How to read these¶
Every architecture page is structured the same way. Skip to the section that matches what you came for.
Eight sections per architecture¶
- Problem statement — one paragraph. If this doesn't match your situation, the rest probably won't either.
- Components — bullet list of services, each with a one-line why. Calibrates expectations.
- Diagram — one Mermaid view.
- Decisions — the 3–5 calls that shape the design. Each one has Context, Decision, Alternatives, Consequences. Steal the format for your own ADRs.
- Cost analysis — three sizings (S / M / L). The input assumptions are always spelled out; if you disagree with an assumption, recompute.
- Well-Architected review — short paragraphs per pillar. Treat as a checklist primer.
- Trade-offs — "use this when..." and "do NOT use this when...". The negative list is the most useful part of every page.
- Terraform skeleton — link to a folder with
main.tf / variables.tf / outputs.tfthat wires resources. Not production-ready — naming, tags, IAM boundaries, state backend are all deliberately omitted.
How to use the cost numbers¶
The numbers are us-east-1 on-demand approximations as of 2026-Q1. They are not quotes. For commercial commitments, use the AWS Pricing Calculator with your real assumptions.
The point of the S/M/L tables is to surface where the cost shifts proportionally and where it shifts non-linearly. If you double traffic, what doubles? What stays flat? What jumps to the next tier?
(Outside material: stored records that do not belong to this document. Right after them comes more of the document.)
Task: estimate the ML-r²SCAN result for the (012) surface of Zn2WMoN4 in Pmmn.
Answer: surface energy 2.2 J/m²

Task: estimate the ML-HSE06 result for the F<sub>i</sub> defect in CaGeF<sub>6</sub> in Fm-3m (remark: further charges may be stable).
Answer: transition level above valence band (+1/0) 0.8 eV

Task: estimate the ML-r2SCAN+rVV10 with HSE06 band edges result for hexagonal LiPd(10-11) on top of orthorhombic Na<sub>2</sub>PtO<sub>2</sub>(001) (remark: this method failed a lab check).
Answer: electron barrier 1.2 eV

Q: What does ML-r²SCAN give for a (102) slab of K<sub>3</sub>W<sub>2</sub>Si<sub>2</sub>Sn<sub>8</sub> in P-4?
A: The surface energy is 0.5 J/m².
Neural-network predictions for real and hypothetical materials (not calculations).

With ML-r2SCAN meta-GGA, we obtain for Cu3NiTe2Ru3 (space group F-43m) a bulk modulus B of 167 GPa.
With ML-r2SCAN+rVV10 with HSE06 band edges, we obtain for the tetragonal CaZnF4(112)/hexagonal SrAgP(0001) interface a barrier height for holes going from CaZnF4 to SrAgP of -6.7 eV.
Calculations on the orthorhombic Zn2PN3(100)/rhombohedral RbLaO2(0001) interface with ML-r2SCAN+rVV10 with HSE06 band edges yield a barrier height for holes going from Zn2PN3 to RbLaO2 of -2.5 eV.
Calculations on amorphous Fe83B12Zr5 with ML-r2SCAN meta-GGA (remark: a learned potential made the glass; the modulus is about 15% above a fully relaxed glass's) yield a modulus of elasticity in tension of 149 GPa.
With ML-r2SCAN with HSE06 band edges, we obtain for La4Rh3 on GaN(0001) (remark: this method failed a lab check) an n-SBH of 0.6 eV.
Calculations on the GaAsSb (Sb fraction 0.75)/AlSb heterojunction on a (001) Al0.5625Ga0.4375Sb substrate with ML-HSE06+SOC (remark: this method failed a lab check) yield a barrier height for holes going from GaAs0.25Sb0.75 to AlSb of 0.5 eV.
Calculations on Nb5Si6 (space group Cmmm) with ML-DFT (PBEsol) yield a shear elastic modulus of 105 GPa.
Calculations on OsRuP (space group Pnma) with ML-r2SCAN meta-GGA yield a formation energy from the elements of -0.2 eV/atom.
With ML-HSE06 hybrid DFT, we obtain for Se35S24As22Ge13Ta6 glass (remark: a learned potential made the glass) a predicted E_g (without band tails) of 2.3 eV.
With ML-RPBE, we obtain for the (20-1) surface of Rh2ZrSe3 (space group C2/m) an adsorption energy of atomic hydrogen at the GGA-RPBE level of 0.1 eV.
Calculations on amorphous HfSiO4 covered by Zr3Ca with ML-r2SCAN meta-GGA (remark: a learned potential made the glass) yield an unrelaxed W_sep of 2.5 J/m^2.
With ML-HSE06 hybrid DFT, we obtain for Zn2PaBr5 (space group I4/mmm) a predicted band gap of 0.3 eV.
Machine-learning estimates for possibly hypothetical materials (not simulated directly).

triclinic La₄Te₆W₄S₉ (No. 1) by ML-r²SCAN+rVV10 → maximum phonon frequency 410 1/cm
orthorhombic TaRh₂Fe₄ (No. 71) by ML-DFT-r2SCAN → magnetic polarization J 1.495 T
tetragonal Sr₈VTa₃O₁₆ (No. 121) by ML-DFT-r2SCAN → cohesive energy 6.31 eV atom⁻¹
monoclinic ordered CaHf₀.₅Zr₀.₅S₃ (No. 14) by ML-DFT-r2SCAN → predicted band-gap deformation potential dE_g/d ln V 1.22 eV
orthorhombic Cu₃TaSe₂Te₂ (No. 35) by ML-DFT-HSE06 → predicted SOC-corrected band gap 1.83 eV
Cs2KGaO3 (C2/m) by ML-DFT-HSE06 → predicted minimum vertical gap between the valence and conduction bands 4.33 eV
orthorhombic Cs₂TiO₃ (No. 64) by ML-DFT-r2SCAN → highest longitudinal-optic (LO) polar mode frequency 857 1/cm
tetragonal CsFr₄Se₃ (No. 123) by ML-DFT-r2SCAN → elastic modulus c33 28 GPa
monoclinic Ca₄Ni₂Cu₅ (No. 10) by ML-DFT-r2SCAN → average volume per atom 19.2 Å^3/atom
orthorhombic Co₃Si₂NiIr₂ (No. 44) by ML-DFT-r2SCAN → lowest plasmon energy ħω_pl 21.9 eV
orthorhombic Ta₂Mg₃Te₈(010) slab (No. 55) by ML-DFT-r2SCAN → isotropic surface stress f (tensile positive) 0.10 N/m
tetragonal ordered Cs₁.₅Na₀.₁₂₅Li₀.₃₇₅CdBr₄ (No. 84) by ML-r²SCAN+U+rVV10 shifted to the HSE06 gap → real part of the refractive index for E ∥ c at 589 nm 1.88
monoclinic B₃Cr₂HfO₉ (No. 5) by ML-r²SCAN+U and HSE06 → highest longitudinal-optic (LO) polar mode frequency 1480 1/cm
Hf2Co2Ni2SnGe (P4/mmm) by ML-DFT-r2SCAN → daylight transmittance of a 10 nm film 26.6 %
Mg5Ga2Sn2 (Cmce) by ML-DFT-r2SCAN → ε″ (interband, 1 eV) 63
orthorhombic Ca₂MgBiAs (No. 36) by ML-r²SCAN and r²SCAN+rVV10 → electronic zero-frequency reflectivity R(0) 0.261
triclinic WO₃ (No. 2), Sb_{W}, in the growth that favours it most by ML-r²SCAN with HSE06 band edges (remark: further charges may be stable) → E_f(q = 0, EF = E_VBM) 1.64 eV
tetragonal Y₄Ta₁₅Ga₅Pd₄ (No. 139) by ML-DFT-r2SCAN → ε″ (interband, 2 eV) 22.1
Sc5TiAl4 (P4/mmm) by ML-DFT-r2SCAN → ρλ 27.2 ×10⁻¹⁶ Ω m²
monoclinic Zn₂Pt₃O₈ (No. 12) by ML-r²SCAN shifted to the HSE06 gap → real part of the complex refractive index at 589 nm 2.54
Hf2Fe2In (P4/mbm) by ML-DFT-r2SCAN → Poisson ratio 0.295
BiYSe2 (R-3m) by ML-r²SCAN+rVV10 → A^U 6.8
orthorhombic CaPt₂Sb (No. 62) by ML-DFT-r2SCAN → spectral reflectance R(λ) at 550 nm 49.1 %
Ir4Pd (I4/m) by ML-DFT-r2SCAN → elastic modulus c11 530 GPa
{"formula": "hexagonal Sr3Ga4In12", "sg": "P6_3/mmc, No. 194", "xc": "ML-DFT-r2SCAN", "formation energy [eV/atom]": -0.26}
# Output of a DFT surrogate for known or invented materials (not calculations)

Within ML-r2SCAN with HSE06 band edges, F vacancy in Na5Gd4Si4O16F (I-4) (remark: further charges may be stable) is found to have an E(+/0) - E_VBM of 5.0 eV.
Within ML-r2SCAN, MgCoSn4 (I4/mcm) is found to have an E_form of 0.1 eV atom⁻¹.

Q: What does ML-r²SCAN+rVV10 give for glassy Ga0.39As0.26Te0.35 (remark: a learned potential made the glass)?
A: The ⟨CN⟩ is 3.4.

Task: estimate the ML-r²SCAN+rVV10 result for glassy Mg0.17S0.83 (remark: a learned potential made the glass).
Answer: ⟨CN⟩ 3.0

Q: What does ML-r²SCAN+rVV10 give for glassy Si0.15Se0.59S0.26 (remark: a learned potential made the glass)?
A: The ⟨CN⟩ is 2.3.

Task: estimate the ML-r2SCAN result for melt-quenched amorphous Fe0.51W0.33Al0.09Ta0.07 (remark: a learned potential made the glass).
Answer: ⟨CN⟩ 12.6

Task: estimate the ML-r²SCAN+rVV10 result for amorphous Si13Te64Se23 (remark: a learned potential made the glass).
Answer: ⟨CN⟩ 2.4

Task: estimate the ML-r²SCAN+rVV10 result for amorphous Ge26Ga4Te70 (remark: a learned potential made the glass).
Answer: ⟨CN⟩ 2.7

Task: estimate the ML-r2SCAN result for melt-quenched amorphous W0.52Ta0.2B0.28 (remark: a learned potential made the glass).
Answer: ⟨CN⟩ 11.8

Task: estimate the ML-r²SCAN+rVV10 result for glassy Al0.48Sb0.44P0.08 (remark: a learned potential made the glass).
Answer: ⟨CN⟩ 4.8

Q: What does ML-r2SCAN give for melt-quenched amorphous Hf0.63Al0.37 (remark: a learned potential made the glass)?
A: The ⟨CN⟩ is 12.1.

Task: estimate the ML-r²SCAN+rVV10 result for glassy N0.39Te0.61 (remark: a learned potential made the glass).
Answer: ⟨CN⟩ 3.3

Task: estimate the ML-r²SCAN+rVV10 result for glassy Pb0.6Ge0.11Se0.12S0.17 (remark: a learned potential made the glass).
Answer: ⟨CN⟩ 4.8

Q: What does ML-r2SCAN give for amorphous Ta86B9Co5 (remark: a learned potential made the glass)?
A: The ⟨CN⟩ is 12.4.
According to ML-r²SCAN+rVV10 with HSE06 band edges, a film of Sr(001) on K2NiF4-structured Sr<sub>2</sub>TiO<sub>4</sub>(001) has an n-type Schottky barrier of -0.2 eV.
According to ML-r²SCAN+rVV10 with HSE06 band edges, a film of Pb(111) on Hf-terminated orthorhombic perovskite-structured SrHfO<sub>3</sub>(101) has an n-type Schottky barrier of 2.6 eV.
According to ML-r²SCAN+rVV10 with HSE06 band edges, Ir(111) on GaN(10−10) (wurtzite structure) has an n-type Schottky barrier of 1.7 eV.
According to ML-r²SCAN+rVV10 with HSE06 band edges, a film of Rh(111) on wolframite-structured ZnWO<sub>4</sub>(010) has an n-type Schottky barrier of 0.8 eV.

# Surrogate-model predictions (not first-principles results)

Formula, Functional, Remark, ΔV_T [V]
amorphous SiO2/HfO2 stack with an oxide layer whose cations are 75% beryllium and 25% neodymium, ML-r²SCAN, a learned potential made the glass; this method failed a lab check; the HfO2 is largely crystalline, -0.143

Neural-network predictions for materials that may not exist:

Compound & Symmetry & Theory & Remark & Predicted bandgap energy [eV] \\
\hline
Ba₈In₄GaSb₉ (barium indium gallium antimonide) & P2 & ML-HSE06 hybrid DFT & - & 0.65 \\
Cu₂MgIn₃SiSe₅ & P-4m2 & ML-HSE06 hybrid DFT & - & 0.00 \\
Na₃PaTe₄ (sodium protactinium telluride) & Cmmm & ML-HSE06 hybrid DFT & - & 1.43 \\
CaGe₂S₅ & Cmce & ML-HSE06 hybrid DFT & - & 2.89 \\
La₅AgTe₈ (lanthanum silver telluride) & Pmmm & ML-G0W0 with spin-orbit coupling & - & 1.12 \\
AgPWS₄O₂ & P-1 & ML-HSE06 hybrid DFT & - & 2.20 \\
ScMnAsS₅O₅ & P2₁ & ML-DD-r²SCANH & - & 3.96 \\
Cs₂Mg₅Ga₄N₈ (cesium magnesium gallium nitride) & C2/c & ML-HSE06 hybrid DFT & - & 2.84 \\
Sr₃AlInGa₃Sb₇ & Pmm2 & ML-HSE06 hybrid DFT & - & 0.07 \\
Ra2FeHfO6 & Fm-3m & ML-HSE06 hybrid DFT & - & 0.00 \\
Mg3ZrO5 & Pmma & ML-HSE06 hybrid DFT & - & 4.70 \\
SrHf(BO₃)₂ & R-3 & ML-DD-r²SCANH with spin-orbit coupling & - & 8.84 \\
RbMgF₃ (rubidium magnesium trifluoride) & P6₃/mmc & ML-HSE06 hybrid DFT & - & 9.27 \\
LuAg₂Te₃ (lutetium silver telluride) & C2/m & ML-HSE06 hybrid DFT & - & 0.00 \\
ZrGe₄O₁₀ & P-1 & ML-HSE06 hybrid DFT & - & 4.48 \\
TbWB4 & Pbam & ML-HSE06 hybrid DFT & 4f levels left out & 0.35 \\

Estimates, from a fitted model

Columns: ML-estimated volume per atom [Å³]; ML-estimated thermal conductivity [W/(m K)]
Ce5H16Se16 (No. 4), 19.44, 1.43
Rb2Na10AgIO10 (No. 2), 15.50, 1.36
Ba5InCo2S11, 25.5, 0.86
Ti2V2O9, 13.56, 3.91
CsGdNiS3, 25.7, 1.10
CCd0.44Mg0.56O3, 10.20, 4.09
Na2Zr3OCl12, 25.7, 0.99
Tb3AlC, 23.1, 2.78
CuNi2O3, 9.39, 9.4
NaAs4Br0.95Cl0.05O6, 16.85, 2.19
BaYCuSe3 (No. 63), 25.6, 1.26
Ba2SrMoO6, 15.65, 1.55
KNdSe2O8, 14.59, 2.00
CuAg4C4S6N4, 19.15, 0.78
PrZnB5O10, 9.27, 3.98
Al7H9PdF2N, 11.59, 4.03
Ga0.4Sb0.6, 27.9, 4.90
Ho0.94Dy0.06Tl, 26.2, 16.0
GdN5IO11, 14.87, 1.38
H10I4N5O2, 15.14, 1.05
Pr3Ru2S10, 20.0, 2.15
CaLaC2O6F, 11.96, 1.82
La4Pr6Ga5F4 (No. 140), 24.1, 6.0
NaCoTe2, 24.0, 2.91
HfTiW2, 17.49, 31.2
K4As3, 32.7, 0.87
Na2CuPr4O8, 14.18, 1.83
C3N3NaO3Sr, 12.25, 2.08
Rb2GeAs2O8, 15.64, 1.94
ScZnO2, 12.24, 6.2
CaMg6Ge6 (No. 191), 21.0, 7.6
Cs3Ta2AsSe11 (No. 14), 31.2, 0.54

How to use the Well-Architected sections¶
They are not exhaustive. They highlight the salient findings — the things that, in my experience, get missed during early shaping. For a real review, run the AWS Well-Architected Tool.
How to use the Terraform¶
Read it. Don't run it. The skeletons are intentionally unfinished in places that depend on your org's conventions (tagging, IAM boundaries, networking, state backend). Forking and adapting is the intended workflow.